In this satellite design game, you will discover how a spacecraft is developed based on the objectives of the space mission. You will need to let your imagination roam freely to come up with a mission scenario - finding water on Mars, setting up a communications relay around the Moon or catching debris in Earth orbit. Based on the mission scenario, which consists of an orbit and a payload, you will have to build the remaining satellite subsystems as the goals it to have a satellite that works as a system.
These instructions are intended to be followed by a teacher who will run the activity with their class.
The game is designed to be completed in 30 minutes but you are encouraged to take more time and let students explore the details of satellites in more depth.

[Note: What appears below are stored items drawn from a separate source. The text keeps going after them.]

{"compound": "amorphous Nb17Ge7Zn76", "method": "ML-r2SCAN+rVV10", "remark": "a learned potential made the glass", "ΔEf [eV per atom]": 0.00}
{"compound": "amorphous Si86Al11La3 oxynitride with 37% N", "method": "ML-HSE06", "remark": "a learned potential made the glass", "estimated Eg including tail states [eV]": 4.55}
Surrogate-model predictions for known or invented materials

Task: estimate the ML-r2SCAN+rVV10 result for InGa2As3 [Imm2].
Answer: predicted smallest direct band-gap energy E_g,dir 0.55 eV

| crystal | symmetry | case | functional | remark | result |
|---|---|---|---|---|---|
| melt-quenched amorphous 39HfO2–33MgO–28ZrO2 (mol%) | - | - | ML-r2SCAN+rVV10 | a learned potential made the glass | dens. 6.69 g/cm³ |
| SnGe2S3 | Pnma | neutral Sn vacancy, Sn-rich | ML-DFT (r2SCAN) | - | defect formation enthalpy ΔHf 1.81 eV |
Machine-learning estimates for known or invented materials

Fd-3m Ti2C(100) on Amm2 BaTiO3(010) was studied in ML-r²SCAN+rVV10 (remark: this method failed a lab check), where its work of separation equals 1.9 J/m².
Within ML-r²SCAN+rVV10, hexagonal Na3As(0001) covered by cubic NbN(100) (remark: this method failed a lab check) is found to have a work of separation of 0.6 J/m².
I4/mmm MoSi2(110) on Pmn21 Ag3PS4(010) was studied in ML-r²SCAN+rVV10 (remark: this method failed a lab check), where its work of separation equals 1.3 J/m².
R-3m RbSmO2(0001) on Fm-3m LiH(100) was studied in ML-r²SCAN+rVV10 (remark: this method failed a lab check), where its work of separation equals 0.1 J/m².
bcc Na(100) covered by SiC(110) [F-43m] was studied in ML-r²SCAN+rVV10 (remark: this method failed a lab check), where its work of separation equals 1.3 J/m².
Within ML-r²SCAN+rVV10, P63/mmc Nb2AlC(0001) on P63/mmc Ti2GaN(0001), fit 4 (remark: this method failed a lab check) is found to have a work of separation of 5.5 J/m².
P2/c GdTaO4(010) on R-3c Al2O3(0001) was studied in ML-r²SCAN+rVV10 (remark: this method failed a lab check), where its work of separation equals 1.4 J/m².
hexagonal BeO(10-10) covered by zinc-blende ZnTe(110) was studied in ML-r²SCAN+rVV10 (remark: this method failed a lab check), where its work of separation equals 0.3 J/m².
β-SiB3(110) covered by orthorhombic Y4C5(010) was studied in ML-r²SCAN+rVV10 (remark: this method failed a lab check), where its work of separation equals 3.0 J/m².
Within ML-r²SCAN+rVV10, cubic YNiBi(110) covered by tetragonal MgF2(100), coincidence cell 3 (remark: this method failed a lab check) is found to have a work of separation of 0.7 J/m².
tetragonal SnO2(110) covered by zircon-type YVO4(100), coincidence cell 2 was studied in ML-r²SCAN+rVV10 (remark: this method failed a lab check), where its work of separation equals 1.3 J/m².
Cmcm CaTi2O4(001) on P-3m1 CaCd2P2(10-11) was studied in ML-r²SCAN+rVV10 (remark: this method failed a lab check), where its work of separation equals 1.1 J/m².
tetragonal Si3Ge(112) [diamond structure (110)] covered by tetragonal Cu2WS4(001) was studied in ML-r²SCAN+rVV10 (remark: this method failed a lab check), where its work of separation equals 0.5 J/m².
Within ML-r²SCAN+rVV10, cubic LaMg(111) covered by rhombohedral HgIn(10-14) (remark: this method failed a lab check) is found to have a work of separation of 2.2 J/m².
Within ML-r²SCAN+rVV10, P6/mmm ThNi2(0001) on C2/c SrGa4O7(110), fit 3 (remark: this method failed a lab check) is found to have a work of separation of 2.3 J/m².
rhombohedral Fe2O3(0001) covered by rhombohedral Bi2Te3(0001) was studied in ML-r²SCAN+rVV10 (remark: this method failed a lab check), where its work of separation equals 0.5 J/m².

ML estimates for real and hypothetical materials (not first-principles results).

formula	space group	system	method	remark	result
ordered Sn₀.₈Ge₀.₂Se	I4	V_Se⁰, Se-rich	ML-r2SCAN+rVV10	-	energy of formation 2.11 eV
Th3B2C3	P2/m	-	ML-DFT-PBEsol	-	incompressibility 139 GPa
Rb₄Cu₂BiSb	Amm2	-	ML-r2SCAN+rVV10	-	me* 0.37 m_e
P2/c ZnWO₄(010) on C2/m Y₂Si₂O₇(010), lattice match 2	-	-	ML-r2SCAN+rVV10	this method failed a lab check	ideal work of separation 1.48 J/m²
a-Si₀.₈B₀.₂O₁.₇₃₄N₀.₁₁₁	-	-	ML-r2SCAN+rVV10	a learned potential made the glass	Young's modulus of elasticity 63 GPa
YScZr	C2/m	(201) surface	ML-DFT (r2SCAN)	-	specific surface energy 1.25 J/m²
Ba3SiS5	Pnma	-	ML-DFT (r2SCAN)	-	modulus of elasticity in shear 23.1 GPa
Na₂MgGeO₄	Pc	Na_Ge, in the growth that favours it most	ML-r2SCAN with HSE06 band edges	further charges may be stable	defect formation energy E^f for a mid-gap Fermi level 4.23 eV
Ba₂La₂NbAs₅	Pnma	-	ML-DFT (r2SCAN)	-	ε_elec from r2SCAN 12.6
MgWO4	I41/a	Mg migration by the vacancy mechanism, charge: 2, path: the easiest	ML-r2SCAN on a learned potential's paths	-	migration energy 1.47 eV
Ho₄SbO₄Br	C2/m	(001) face	ML-r2SCAN+D4	4f levels left out	IP 3.41 eV
a-Si₀.₅₅Mg₀.₄₅O₀.₇₁₁N₀.₅₅₉	-	-	ML-DFT (r2SCAN)	a learned potential made the glass	static relative permittivity εr 8.8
Estimates from a network trained on simulations for possibly hypothetical materials (not simulated directly):

monoclinic Au₃PdSi₄ (201) in Pm by an ML model of the study of adsorption in HSE06+D4 (starting from r2SCAN's structures) -> ΔE_F* (HSE06+D4) -1.51 eV
orthorhombic Sn₃CuInMg₄Ca₃ (001) in Pbcm by ML-r2SCAN -> r²SCAN adsorption energy of H₂O -0.81 eV
Ru2Bi5 in C2/c, (20-1) surface by ML-BEEF-vdW, on RPBE's structures -> energy of adsorption E_ad of sulfur at the BEEF-vdW level -0.52 eV
hexagonal LaAcTe (30-31) in P-6m2 by ML-RPBE -> O adsorption energy (RPBE) -3.08 eV
hexagonal Pd₂As (11-21) by ML-r2SCAN -> hydrogen adsorption energy calculated with the r²SCAN functional -0.33 eV
trigonal Y₃Se₂S (0001) in P-3m1 by ML-RPBE -> O adsorption energy (RPBE) -2.43 eV
monoclinic Pb₂Fe₅Cd₆Ta₃O₂₃ (001) in P2₁ by ML-RPBE -> RPBE E_ad(OH) 1.02 eV
orthorhombic Cd₂HoTb₃ (010) in Pmmn by an ML model of the study of adsorption in HSE06+D4 (starting from r2SCAN's structures) -> E_ads of CO (HSE06+D4) -3.00 eV
tetragonal SnFePt₆ (112) in P4/mmm by ML-RPBE -> RPBE E_ad(OH) 0.42 eV
tetragonal CaYSi (001) in P4/nmm by ML-r2SCAN -> r²SCAN adsorption energy of COOH -2.33 eV
cubic Co₂₇Mn₂₆Lu (100) in Pm-3m by ML-RPBE -> H adsorption energy (RPBE) -0.60 eV
tetragonal Sc₄GeS₃ (114) in I4/mmm by an ML model of the study of adsorption in HSE06+D4 (starting from r2SCAN+rVV10's structures) -> ΔE_O* (HSE06+D4) -0.62 eV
ML estimates (not simulated directly):

Dy6MoO12 in R-3; ML-r2SCAN and HSE06; double refraction 0.038
Na2MnBr4 in I4/mmm; ML-HSE06 hybrid DFT; double refraction 0.029
K2NiO2 in Pbcn; ML-r2SCAN meta-GGA; double refraction 0.289
AgTaO(GeO3)2 in Cmcm; ML-r2SCAN and r2SCAN+rVV10; double refraction 0.064
LiTaIrGa in F-43m; ML-r2SCAN meta-GGA; double refraction 0.003
Ba3ZnPtO6 in R-3c; ML-r2SCAN meta-GGA; double refraction 0.134
Rb4Mn3Sb2O10 in P-1; ML-HSE06, on the structure from r2SCAN+U, of the electrons alone, at long wavelengths; double refraction 0.056
BaCuAs2Se7 in P21/c; ML-r2SCAN and HSE06; double refraction 0.281
Y3Sc9B16Mo2O48 in C2/m; ML-HSE06 hybrid DFT; double refraction 0.075
BaMg7Ga4Nb4O24 in P-4; ML-PBE0, of the electrons alone, at long wavelengths; double refraction 0.025
Ba3ZnZrO6 in R-3c; ML-r2SCAN meta-GGA; double refraction 0.066
Ca6CeS8 in Fm-3m; ML-HSE06, of the electrons alone, at long wavelengths; double refraction 0.004
ZnPo in F-43m; ML-r2SCAN, of the electrons alone, at long wavelengths; double refraction 0.003
CrTa2O6 in C2/m; ML-HSE06, of the electrons alone, at long wavelengths; double refraction 0.170
Ba7Mn(LaO3)6 in R-3; ML-r2SCAN+U and HSE06; double refraction 0.027
Sr2LaSbO6 in Pc; ML-r2SCAN meta-GGA; double refraction 0.030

| formula | symmetry | case | functional | result |
|---|---|---|---|---|
| triclinic SrCaB₅O₉Cl·H₂O | P1 | - | ML-r2SCAN | estimated band gap 5.98 eV |
| tetragonal Li₄TeO₅(001) surface | I4/m | from the bulk band edges | ML-r2SCAN | ionization energy 6.06 eV |
| monoclinic tantalum dioxyfluoride | P2₁/c | - | ML-r2SCAN | electronic permittivity by r2SCAN 3.91 |
| monolayer GaTe on TiS2 | - | - | ML-r2SCAN+rVV10 | unrelaxed work of separation 0.24 J/m² |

The game consists of 2 phases:
Mission Definition ~10 minutes
You are instructed to come up with your own mission idea. What do you want to do in space? Think about payloads and orbits. What could you do with a telescope in geostationary orbit? Each group must choose one orbit and one payload card that defines their mission. If time is limited, we suggest to provide each group with a Payload/Orbit combination in the beginning and let them describe the mission around those.

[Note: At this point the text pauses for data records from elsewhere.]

| Crystal | Space group | System | Theory | Remark | Result |
|---|---|---|---|---|---|
| Ge0.40625Si0.59375/InP0.75As0.25 heterojunction, coherently strained to (001)-oriented Si0.40625Ge0.59375 | - | - | ML-HSE06+SOC | this method failed a lab check | valence band offset E_v(first layer) − E_v(second layer) 0.08 eV |
| Mg2Rb2Si2O7 | C2/m, no. 12 | - | ML-DFT (r2SCAN) | without LO-TO splitting | highest optical phonon frequency at Γ 1034 cm⁻¹ |
| ZnO(11-20) [P63mc] on Ge(100) [Fd-3m] | - | - | ML-r²SCAN+rVV10 with HSE06 band edges | - | valence band offset E_v(film) − E_v(substrate) -2.51 eV |
| Ti3Al(10-10) [P63/mmc] on top of Gd3NbO7(010) [Cmcm] | - | - | ML-r²SCAN+rVV10 | this method failed a lab check | work of separation (WoS) 1.91 J/m² |
| Sr19O18(O2) | P4/nnc | - | ML-DFT (r2SCAN) | - | K_0 86 GPa |
| Ga5As3Se3 | Ibam, no. 72 | (120) face | ML-DFT (r2SCAN) | - | IP 5.65 eV |
| magnesium hexafluorotitanate | R-3, no. 148 | (01-12) face | ML-r²SCAN+rVV10 | - | IP 10.27 eV |
| amorphous aluminum tellurium oxide (Te/(Al+Te) = 0.29) | - | - | ML-r²SCAN+rVV10 | a learned potential made the glass | energy of formation ΔE_f -2.52 eV/atom |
Crystal  Space group  Functional  Imaginary part of the interband dielectric function at 1.5 eV
Nb2VPt9  P4/mmm  ML-r2SCAN  34
In2Ag5Mg2  Amm2, no. 38  ML-r2SCAN  27
Ni3GaCr11V3Sr36  Cc, no. 9  ML-r2SCAN  17
Pd2YGeSi  I4mm, no. 107  ML-r2SCAN  15
PdLiCa  Pnma, no. 62  ML-r2SCAN  18
Mg5AuGa2  Pbam  ML-r2SCAN  34
Al15AuCu4Sc5  I4mm, no. 107  ML-r2SCAN  33
ZnMnW6  Pm-3, no. 200  ML-r2SCAN  41
Sn2Ni3La  P-62m, no. 189  ML-r2SCAN  21
GaRh3Ti4  P-3m1, no. 164  ML-r2SCAN  26
Al4NiY2B4  Cm, no. 8  ML-r2SCAN  22
Pt4Bi4MgCa3  C2, no. 5  ML-r²SCAN+rVV10  18
Zn8TaRu2  Cmmm, no. 65  ML-r2SCAN  25
Ba6Au2Si  Immm  ML-r2SCAN  15
Pd3Ir15La12Ca2Sr8  Cm, no. 8  ML-r2SCAN  21
HBiSn2S4  P2/m, no. 10  ML-r2SCAN  10
Sn4Zr2VSi4  Immm, no. 71  ML-r2SCAN  29
Rh7PdIn4Nb4  R-3, no. 148  ML-r2SCAN  28
HfSc6Si2Au4  R3m, no. 160  ML-r2SCAN  21
Bi2Sn3Y12Te9S6  P-3m1, no. 164  ML-r²SCAN+rVV10  6
Sc4Mn5Cu  P4/mmm  ML-r2SCAN  18
Sr4Pd3Pt  Pmm2  ML-r2SCAN  16
Ir3Sc4Si  R-3m, no. 166  ML-r2SCAN  23
YMg3Cu4Si8Ag4  P-6m2, no. 187  ML-r2SCAN  24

Estimates, from a fitted model

Each compound, then its ML-estimated thermal conductivity κ [W/(cm K)]
Zr0.97Ru0.03O2 0.067
WCl5.76Br0.24 0.0123
B3Ca6HoO14Sn 0.0184
Co4GeLa4 0.0121
Cd2Si [Fm-3m] 0.105
CdCu2Se2 0.0096
Er5P2O12 0.0266
La0.995Nd0.005VO4 0.0469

# Output of a DFT surrogate for possibly hypothetical materials (not calculations)

ML-HSE06 gives Cu2F2NiS2Sn [P63/mmc] an estimated VBM–CBM gap of 1.01 eV. ML-r2SCAN+rVV10 predicts that K(110)/V-terminated VB2(0001) (remark: this method failed a lab check) has a work of separation W_sep of 1.17 J m-2. ML-r²SCAN predicts that Zn2Si3O8 [P4332] has an isotope-pure κ_ph at T = 300 K, averaged over directions (BTE, r2SCAN) of 12.7 W/m·K. ML-HSE06 predicts that Cu2In4SSe12Sn7 [Pmmm] has an estimated VBM–CBM gap of 0.00 eV. ML-r2SCAN+rVV10 gives MgAg(100) (Pm-3m) deposited on NbRu(110) (P4/mmm) (remark: this method failed a lab check) a work of separation W_sep of 2.90 J m-2. ML-HSE06 predicts that GeK10MgS26Sr8Y8 [P2/m] has an estimated VBM–CBM gap of 1.47 eV. ML-r2SCAN+rVV10 gives I41/amd CaCrO4(100) on I-42d CdSiAs2(110) (remark: this method failed a lab check) a work of separation W_sep of 0.69 J m-2. ML-r²SCAN predicts that the CoMgN (1 0 0) surface [Pnma] has a specific surface energy of 1.37 J m-2. ML-r2SCAN+rVV10 predicts that NiAl(110)/TaSi2(10−11) (remark: this method failed a lab check) has a work of separation W_sep of 2.99 J m-2. ML-r²SCAN predicts that the FeInV (1 1 0) surface [F-43m] has a specific surface energy of 1.42 J m-2. ML-r2SCAN+rVV10 gives the La5Si3 (10-10) surface [P63/mcm] a specific surface energy of 1.04 J m-2. ML-r2SCAN+U gives Ba3CoMgO6 [C2/c] a K_0 of 101 GPa. ML-r²SCAN predicts that O6RhSr2Ta [Fm-3m] has a K_0 of 193 GPa. ML-r²SCAN gives amorphous 45.6Al2O3–29.8Ta2O5–24.6SiO2 (mol%) (remark: a learned potential made the glass) a low-frequency dielectric constant of 10.0. ML-r²SCAN gives Au8CaPt4 [I4/mmm] an E_f of -0.22 eV per atom. ML-r²SCAN gives the (001) surface of Mg2RuO3 [Immm] (from the bulk band edges) an E_vac − E_VBM of 3.11 eV. ML-r²SCAN predicts that Y6P3TeS2 [C2/m] has a K_0 of 86 GPa. ML-r2SCAN+rVV10 gives monolayer WSSe (Se side down) on NiTe2 a W_ad (unrelaxed) of 0.30 J m-2. ML-r2SCAN with HSE06 band edges gives an Au3In/In2AsP(110) Schottky contact (remark: this method failed a lab check) an electron Schottky barrier of 0.11 eV. an ML model of a dielectric-dependent hybrid+SOC predicts that a β-(Al0.75In0.25)2O3/β-Al0.75In0.5Ga0.75O3 heterostructure, coherently strained to (010)-oriented β-Ga2O3 (remark: this method failed a lab check) has a valence band step from the second layer to the first layer of -0.27 eV. an ML model of the study of a defect (r2SCAN+rVV10, against HSE06's band edges, with one trapped carrier's self-interaction removed) predicts that the Na_Cd defect in Cd4SSe3 [Pmn21] (remark: further charges may be stable) has a formation energy of the defect with the Fermi level at mid-gap, under growth conditions that favour it of 0.68 eV. ML-r2SCAN+D3 predicts that a-Ga22Ge11Se67 (remark: a learned potential made the glass) has an E_form of -0.36 eV per atom. ML-r2SCAN+rVV10 gives Si(110) (Fd-3m) deposited on NbN(10-10) (P-6m2) (remark: this method failed a lab check) a work of separation W_sep of 2.00 J m-2. ML-r2SCAN+rVV10 gives Pd(111) on NbC(001) (rock salt structure) (remark: this method failed a lab check) a work of separation W_sep of 3.15 J m-2.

Satellite Design ~20 minutes The combination of payload and orbit card tells you how many resources of each type the satellite will need to provide. Each component will provide one of those resources, but may also need other resources (e.g. an electrical heater can provide heat, but also needs power). In the end, the satellite needs to work as a system, which is determined with the satellite validation rules (see below). As there are many inter-dependencies between resources and components you may need to iterate your design a few times before a feasible solution is found.